Re: I have _got_ to be missing something basic...
(tl;dr : I think the need to maintain the existing format is probably the killer.)
> I am not a developer, and very definitely not of parallel code
I am a developer, but have only had a few projects involving parallel code. Just enough to be dangerous.
> How do you allocate a continuous stream to an unknown number of cores?
That part is fairly routine, and there are several ways to do it. You can just pick a number of threads to run. Pick too many, and the OS is quite good at scheduling them to spread out the load evenly. Best not to have more threads than the machine has cores, just to avoid the (small) overhead of added threads.
> When decompressing how do you coordinate who is writing which parts of the output stream -- bear in mind this is not a file-based system -- without expensive IPC or locking?
Hmmm... the loop I'm envisioning is :
While data is coming in :
Do we have (say) half a gigabyte, or whatever our block size is?
If so, start a new thread or process (probably thread) to compress said half gigabyte.

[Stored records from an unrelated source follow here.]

Relaxed structures: Sr2FeAuO6

Films of Sr2FeAuO6 with (11-20) faces were cut to different thicknesses. Each has the bulk's composition, and bare surfaces. The in-plane lattice was held at the bulk's, and all atoms relaxed.

The (11-20) surface of Sr2FeAuO6 (R-3), 5.6 Å film, spin-polarized, not the ground state, relaxed in r2SCAN:
20
Lattice="5.54 0.0261 0 -0.2101 7.8929 0 0 0 18.4345" pbc="T T F"
O 1.402 0.014 6.711
O 4.317 3.726 6.876
Sr 0.06 5.858 7.154
O 3.037 5.842 7.269
Sr 0.201 1.883 7.753
Au 2.759 7.788 7.845
Fe 3.013 4.126 7.897
O 1.305 4.067 8.106
O 2.765 1.826 8.264
O 4.541 7.594 8.819
O 3.454 4.285 9.615
O 5.44 2.159 10.17
O 1.15 7.785 10.329
Fe 4.982 7.753 10.538
Au 5.236 4.09 10.589
Sr 2.464 2.076 10.682
O 4.958 6.036 11.166
Sr 2.395 5.995 11.28
O 3.888 0.26 11.559
O 1.263 3.945 11.724

The (11-20) surface of Sr2FeAuO6 (R-3), 5.6 Å film, spin-polarized, not the ground state, relaxed in PBEsol:
20
Lattice="5.4791 -0.0003 0 -0.2451 7.8311 0 0 0 18.4345" pbc="T T F"
O 1.395 0.017 6.707
O 4.228 3.66 6.844
Sr 0.045 5.813 7.169
O 3.005 5.775 7.286
Sr 0.2 1.863 7.746
Au 2.718 7.727 7.834
Fe 2.969 4.011 7.922
O 1.255 4.025 8.128
O 2.731 1.857 8.27
O 4.492 7.524 8.791
O 3.359 4.222 9.643
O 5.365 2.058 10.165
O 1.116 7.722 10.306
Fe 4.882 7.735 10.512
Au 5.133 4.02 10.6
Sr 2.417 2.052 10.688
O 4.846 5.971 11.148
Sr 2.327 5.934 11.266
O 3.868 0.255 11.591
O 1.222 3.899 11.727

The (11-20) surface of Sr2FeAuO6 (R-3), 8.4 Å film, spin-polarized, not the ground state, relaxed in r2SCAN:
30
Lattice="5.54 0.0261 0 -0.2101 7.8929 0 0 0 21.2349" pbc="T T F"
O 1.314 7.858 6.603
O 4.517 3.725 6.816
O 3.142 5.796 7.288
Sr 0.181 5.844 7.393
Sr 0.337 1.848 7.722
Au 2.916 7.798 7.693
Fe 3.164 3.957 7.831
O 2.909 1.907 8.02
O 1.477 4.024 8.296
O 4.578 7.658 8.777
O 3.777 4.105 9.524
O 1.333 7.742 9.806
O 0.088 1.969 10.203
Sr 2.7 1.957 10.501
Fe 0 0 10.617
Au -0.105 3.946 10.617
Sr 2.63 5.962 10.734
O 5.242 5.95 11.032
O 3.997 0.177 11.429
O 1.553 3.814 11.711
O 0.752 0.261 12.458
O 3.853 3.895 12.939
O 2.421 6.012 13.215
Fe 2.166 3.962 13.404
Au 2.414 0.121 13.542
Sr 4.993 6.071 13.513
Sr 5.149 2.075 13.842
O 2.188 2.123 13.946
O 0.813 4.194 14.419
O 4.016 0.061 14.632

The (11-20) surface of Sr2FeAuO6 (R-3), 8.4 Å film, spin-polarized, not the ground state, relaxed in PBEsol:
30
Lattice="5.4791 -0.0003 0 -0.2451 7.8311 0 0 0 21.2349" pbc="T T F"
O 1.284 7.771 6.6
O 4.43 3.637 6.811
O 3.123 5.707 7.302
Sr 0.171 5.806 7.347
Sr 0.34 1.769 7.689
Au 2.862 7.696 7.736
Fe 3.121 3.881 7.859
O 2.863 1.875 8.056
O 1.423 3.964 8.254
O 4.533 7.513 8.847
O 3.693 4.058 9.539
O 1.304 7.668 9.829
O 0.063 1.944 10.139
Sr 2.647 1.918 10.5
Fe 0 0 10.617
Au -0.123 3.916 10.617
Sr 2.586 5.913 10.735
O 5.171 5.886 11.096
O 3.93 0.163 11.406
O 1.541 3.773 11.696
O 0.701 0.318 12.387
O 3.811 3.867 12.981
O 2.371 5.955 13.179
Fe 2.113 3.949 13.376
Au 2.372 0.135 13.499
Sr 4.894 6.062 13.546
Sr 5.063 2.025 13.888
O 2.111 2.124 13.933
O 0.804 4.193 14.424
O 3.95 0.059 14.635

The (11-20) surface of Sr2FeAuO6 (R-3), 11.2 Å film, spin-polarized, not the ground state, relaxed in r2SCAN:
40
Lattice="5.54 0.0261 0 -0.2101 7.8929 0 0 0 24.0353" pbc="T T F"
O 1.136 0.033 6.671
O 4.194 3.933 6.915
Au 2.581 7.904 7.698
O 2.528 5.844 7.786
Sr -0.096 5.99 7.789
Sr 0.013 1.886 7.85
Fe 2.873 3.972 7.945
O 2.615 2.06 7.975
O 1.072 4.038 8.915
O 4.168 7.791 9.036
O 3.781 4.061 9.58
O 1.167 7.834 9.64
O 5.425 1.978 10.415
Sr 2.714 1.94 10.559
Au -0.065 3.939 10.634
Sr 2.594 5.979 10.59
Fe 5.308 7.893 10.644
O 5.38 5.971 10.875
O 3.877 0.118 11.733
O 1.63 3.812 11.737
O 1.035 0.148 12.298
O 4.328 3.868 12.302
O 2.615 5.908 13.16
Au 2.73 0.02 13.402
Fe 2.686 3.985 13.392
Sr -0.139 5.874 13.445
Sr -0.049 2.019 13.476
O 2.78 2.007 13.62
O 1.288 4.018 14.396
O 4.214 7.817 14.455
O 3.827 4.088 15
O 1.383 7.814 15.12
O 0.05 1.9 16.06
Fe 5.122 7.906 16.09
Sr 2.652 2.073 16.185
Sr 2.551 5.862 16.247
O -0.073 6.009 16.249
Au 5.414 3.975 16.337
O 4.011 0.053 17.12
O 1.529 3.927 17.365

The (11-20) surface of Sr2FeAuO6 (R-3), 11.2 Å film, spin-polarized, not the ground state, relaxed in PBEsol:
40
Lattice="5.4791 -0.0003 0 -0.2451 7.8311 0 0 0 24.0353" pbc="T T F"
O 0.92 7.815 6.682
O 4.149 3.806 6.912
O 2.493 5.719 7.717
Sr -0.078 5.862 7.747
Au 2.561 7.779 7.725
Sr 0.034 1.814 7.84
O 2.589 1.981 8.01
Fe 2.848 3.89 7.971
O 1.082 3.937 8.899
O 4.151 7.552 9.032
O 3.738 4.007 9.534
O 1.166 7.726 9.685
O 5.284 1.822 10.341
Sr 2.688 1.881 10.535
Sr 2.579 5.887 10.587
Au -0.043 3.886 10.652
Fe 5.228 7.801 10.654
O 5.289 5.959 10.947
O 3.794 0.081 11.698
O 1.68 3.662 11.8
O 0.937 0.254 12.235
O 4.302 3.834 12.337
O 2.562 5.787 13.089
Au 2.66 0.03 13.383
Fe 2.622 3.945 13.382
Sr 5.271 5.859 13.448
Sr 5.408 2.034 13.5
O 2.812 2.093 13.694
O 1.205 4.02 14.35
O 4.113 7.739 14.502
O 3.7 4.194 15.003
O 1.289 7.809 15.136
O 0.028 1.935 16.025
Fe 5.248 0.025 16.064
Sr 2.583 2.101 16.195
Au 5.29 3.967 16.31
Sr 2.45 5.885 16.288
O -0.121 6.027 16.318
O 3.947 0.109 17.123
O 1.452 3.932 17.353
Relaxed structures: TiNb3C2N2

In TiNb3C2N2, one Nb atom in 12 (next to 2 C and 4 N) was replaced by Mo, Sb or Hf. All runs used one cell of 32 atoms, in which the atoms and the lattice relaxed.

TiNb3C2N2 (I4/mmm), relaxed in HISS:
{"group": "I4/mmm", "cell": {"a": 4.369, "c": 8.729}, "sites": [["C", "4e", 0, 0, 0.257], ["N", "4c", 0, 0.5, 0], ["Nb", "2a", 0, 0, 0], ["Nb", "4d", 0, 0.5, 0.25], ["Ti", "2b", 0, 0, 0.5]]}

TiNb3C2N2 (I4/mmm), relaxed in HSE06:
{"group": "I4/mmm", "cell": {"a": 4.381, "c": 8.756}, "sites": [["C", "4e", 0, 0, 0.2567], ["N", "4c", 0, 0.5, 0], ["Nb", "2a", 0, 0, 0], ["Nb", "4d", 0, 0.5, 0.25], ["Ti", "2b", 0, 0, 0.5]]}

Mo substituting for Nb (next to 2 C and 4 N) in TiNb3C2N2 (I4/mmm), 1 in 12, relaxed in r2SCAN:
32
Lattice="4.406 -4.4073 0 -4.406 -4.4073 0 -4.406 -0.0001 -8.7905" pbc="T T T"
C -2.202 -6.614 -6.657
C -2.204 -2.207 -6.657
Nb -4.406 -6.614 -6.592
Nb -6.61 -4.41 -6.611
Nb -2.202 -4.41 -6.611
C 0 -4.407 -6.556
Nb -4.406 -2.202 -6.631
C -4.406 -4.406 -6.545
Nb -2.204 -6.614 -4.402
N -6.609 -4.409 -4.403
Ti -4.406 -4.405 -4.411
N -2.203 -4.409 -4.403
Ti 0 -4.403 -4.396
N -4.406 -2.203 -4.413
Nb -2.202 -2.206 -4.402
N 0 -2.204 -4.393
C 0 -4.407 -2.261
Nb 0 -6.613 -2.214
C -4.406 -4.407 -2.25
Nb -2.206 -4.41 -2.193
Nb 2.206 -4.41 -2.193
Nb 0 -2.204 -2.173
C -2.204 -6.614 -2.149
C -2.202 -2.207 -2.149
Mo 0 -8.749 -0.007
Ti -2.13 -6.646 -0.008
N 0 -6.572 -0.007
Ti 2.13 -6.646 -0.008
N -2.195 -4.423 -0.007
Nb 0 -4.401 -0.008
N 2.195 -4.423 -0.007
N 0 -2.194 -0.007

Mo substituting for Nb (next to 2 C and 4 N) in TiNb3C2N2 (I4/mmm), 1 in 12, relaxed in PBEsol:
32
Lattice="4.3755 -4.376 -0.0001 -4.3755 -4.376 -0.0001 -4.3755 -0.0002 -8.7296" pbc="T T T"
C -2.187 -6.566 -6.608
Nb -6.565 -4.378 -6.564
Nb -2.186 -4.378 -6.564
Nb -4.375 -2.188 -6.578
C -2.189 -2.19 -6.608
Nb -4.375 -6.563 -6.549
C -4.375 -4.375 -6.501
C 0 -4.375 -6.518
Nb -2.187 -6.565 -4.373
N -6.564 -4.376 -4.372
Ti -4.375 -4.374 -4.378
N -2.187 -4.376 -4.372
Ti 0 -4.375 -4.367
N -4.375 -2.187 -4.379
Nb -2.188 -2.189 -4.373
N 0 -2.188 -4.365
Nb 0 -6.566 -2.195
C -4.375 -4.375 -2.228
Nb -2.19 -4.378 -2.181
C 0 -4.375 -2.242
Nb 2.19 -4.378 -2.181
Nb 0 -2.186 -2.167
C -2.189 -6.566 -2.137
C -2.187 -2.19 -2.137
Mo 0 -8.701 -0.01
Ti -2.132 -6.592 -0.007
Ti 2.132 -6.592 -0.007
N 0 -6.54 -0.007
N -2.187 -4.392 -0.007
Nb 0 -4.375 -0.006
N 2.187 -4.392 -0.007
N 0 -2.172 -0.007

Sb substituting for Nb (next to 2 C and 4 N) in TiNb3C2N2 (I4/mmm), 1 in 12, relaxed in r2SCAN:
{"group": "I4/mmm", "cell": {"a": 6.285, "c": 17.672}, "sites": [["C", "4e", 0, 0, 0.1265], ["C", "4e", 0, 0, 0.3741], ["C", "8g", 0, 0.5, 0.1223], ["N", "8f", 0.25, 0.25, 0.25], ["N", "8h", 0.2492, 0.2492, 0], ["Nb", "2b", 0, 0, 0.5], ["Nb", "4d", 0, 0.5, 0.25], ["Nb", "16m", 0.2435, 0.2435, 0.3724], ["Sb", "2a", 0, 0, 0], ["Ti", "4c", 0, 0.5, 0], ["Ti", "4e", 0, 0, 0.2544]]}

Sb substituting for Nb (next to 2 C and 4 N) in TiNb3C2N2 (I4/mmm), 1 in 12, relaxed in PBEsol:
{"group": "I4/mmm", "cell": {"a": 6.242, "c": 17.558}, "sites": [["C", "4e", 0, 0, 0.1274], ["C", "4e", 0, 0, 0.3742], ["C", "8g", 0, 0.5, 0.1224], ["N", "8f", 0.25, 0.25, 0.25], ["N", "8h", 0.2494, 0.2494, 0.5], ["Nb", "2b", 0, 0, 0.5], ["Nb", "4d", 0, 0.5, 0.25], ["Nb", "16m", 0.2443, 0.2443, 0.3726], ["Sb", "2a", 0, 0, 0], ["Ti", "4c", 0, 0.5, 0], ["Ti", "4e", 0, 0, 0.2539]]}

Sb substituting for Nb (next to 2 C and 4 N) in TiNb3C2N2 (I4/mmm), 1 in 12, relaxed in HISS:
{"group": "I4/mmm", "cell": {"a": 6.226, "c": 17.476}, "sites": [["C", "4e", 0, 0, 0.1246], ["C", "4e", 0, 0, 0.3741], ["C", "8g", 0, 0.5, 0.1216], ["N", "8f", 0.25, 0.25, 0.25], ["N", "8h", 0.2462, 0.2462, 0], ["Nb", "2b", 0, 0, 0.5], ["Nb", "4d", 0, 0.5, 0.25], ["Nb", "16m", 0.2425, 0.2425, 0.3721], ["Sb", "2a", 0, 0, 0], ["Ti", "4c", 0, 0.5, 0], ["Ti", "4e", 0, 0, 0.2553]]}

Sb substituting for Nb (next to 2 C and 4 N) in TiNb3C2N2 (I4/mmm), 1 in 12, relaxed in HSE06:
{"group": "I4/mmm", "cell": {"a": 6.246, "c": 17.54}, "sites": [["C", "4e", 0, 0, 0.1262], ["C", "4e", 0, 0, 0.3739], ["C", "8g", 0, 0.5, 0.1219], ["N", "8f", 0.25, 0.25, 0.25], ["N", "8h", 0.2484, 0.2484, 0], ["Nb", "2b", 0, 0, 0.5], ["Nb", "4d", 0, 0.5, 0.25], ["Nb", "16m", 0.243, 0.243, 0.3723], ["Sb", "2a", 0, 0, 0], ["Ti", "4c", 0, 0.5, 0], ["Ti", "4e", 0, 0, 0.2548]]}

Hf substituting for Nb (next to 2 C and 4 N) in TiNb3C2N2 (I4/mmm), 1 in 12, relaxed in r2SCAN:
{"group": "I4/mmm", "cell": {"a": 6.248, "c": 17.668}, "sites": [["C", "4e", 0, 0, 0.1286], ["C", "4e", 0, 0, 0.3727], ["C", "8g", 0, 0.5, 0.1223], ["Hf", "2a", 0, 0, 0], ["N", "8f", 0.25, 0.25, 0.25], ["N", "8h", 0.2495, 0.2495, 0], ["Nb", "2b", 0, 0, 0.5], ["Nb", "4d", 0, 0.5, 0.25], ["Nb", "16m", 0.2487, 0.2487, 0.3742], ["Ti", "4c", 0, 0.5, 0], ["Ti", "4e", 0, 0, 0.2506]]}

Hf substituting for Nb (next to 2 C and 4 N) in TiNb3C2N2 (I4/mmm), 1 in 12, relaxed in PBEsol:
{"group": "I4/mmm", "cell": {"a": 6.206, "c": 17.538}, "sites": [["C", "4e", 0, 0, 0.1287], ["C", "4e", 0, 0, 0.3728], ["C", "8g", 0, 0.5, 0.1224], ["Hf", "2a", 0, 0, 0], ["N", "8f", 0.25, 0.25, 0.25], ["N", "8h", 0.2498, 0.2498, 0.5], ["Nb", "2b", 0, 0, 0.5], ["Nb", "4d", 0, 0.5, 0.25], ["Nb", "16m", 0.2491, 0.2491, 0.3744], ["Ti", "4c", 0, 0.5, 0], ["Ti", "4e", 0, 0, 0.2506]]}

Hf substituting for Nb (next to 2 C and 4 N) in TiNb3C2N2 (I4/mmm), 1 in 12, relaxed in HISS:
{"group": "I4/mmm", "cell": {"a": 6.193, "c": 17.498}, "sites": [["C", "4e", 0, 0, 0.1293], ["C", "4e", 0, 0, 0.3722], ["C", "8g", 0, 0.5, 0.1217], ["Hf", "2a", 0, 0, 0], ["N", "8f", 0.25, 0.25, 0.25], ["N", "8h", 0.2497, 0.2497, 0], ["Nb", "2b", 0, 0, 0.5], ["Nb", "4d", 0, 0.5, 0.25], ["Nb", "16m", 0.2483, 0.2483, 0.3741], ["Ti", "4c", 0, 0.5, 0], ["Ti", "4e", 0, 0, 0.2508]]}

Hf substituting for Nb (next to 2 C and 4 N) in TiNb3C2N2 (I4/mmm), 1 in 12, relaxed in HSE06:
{"group": "I4/mmm", "cell": {"a": 6.21, "c": 17.552}, "sites": [["C", "4e", 0, 0, 0.1292], ["C", "4e", 0, 0, 0.3724], ["C", "8g", 0, 0.5, 0.1219], ["Hf", "2a", 0, 0, 0], ["N", "8f", 0.25, 0.25, 0.25], ["N", "8h", 0.2499, 0.2499, 0], ["Nb", "2b", 0, 0, 0.5], ["Nb", "4d", 0, 0.5, 0.25], ["Nb", "16m", 0.2485, 0.2485, 0.3741], ["Ti", "4c", 0, 0.5, 0], ["Ti", "4e", 0, 0, 0.2507]]}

Has the thread processing the "oldest" block completed, with all preceding blocks (if any) written?
If so, start a new thread to output its data.
Both threads and forking new processes, by the way, are quite cheap in Linux. The above could be streamlined with a bit of IPC; the only "communication" in the above is a thread signalling completion. Pretty simple as it is, though.
> When compressing, how do you ensure that concurrent threads use the same encoding patterns? Note that all can be assumed to be receiving different data.
Not sure I follow you here. Of course the threads will each be compressing different data; the alternative would be that we've been conveniently handed data that repeats for each block. Different data means a different encoding pattern for each block.
> Also note you can't change the pattern used in existing formats: the format was set 13Y ago.
I'd ass umed that the format was block-based. Or, at the very least, you could say "here's a chunk of data to compress/decompress, and here's another chunk, and..." It isn't. To make it such would require a format change. Not much of one, and there's a 'version' flag that would allow for it. As an admittedly minor side benefit, such a change would mean that if you needed to decompress only part of a file, you could do so.
It would not be completely impossible to do it the way I've described and stay with the existing format. Each block would need some data from the end of the preceding block, because the compression mostly consists of saying "copy N bytes from delta_bytes ago". But it does raise the level of difficulty a fair bit.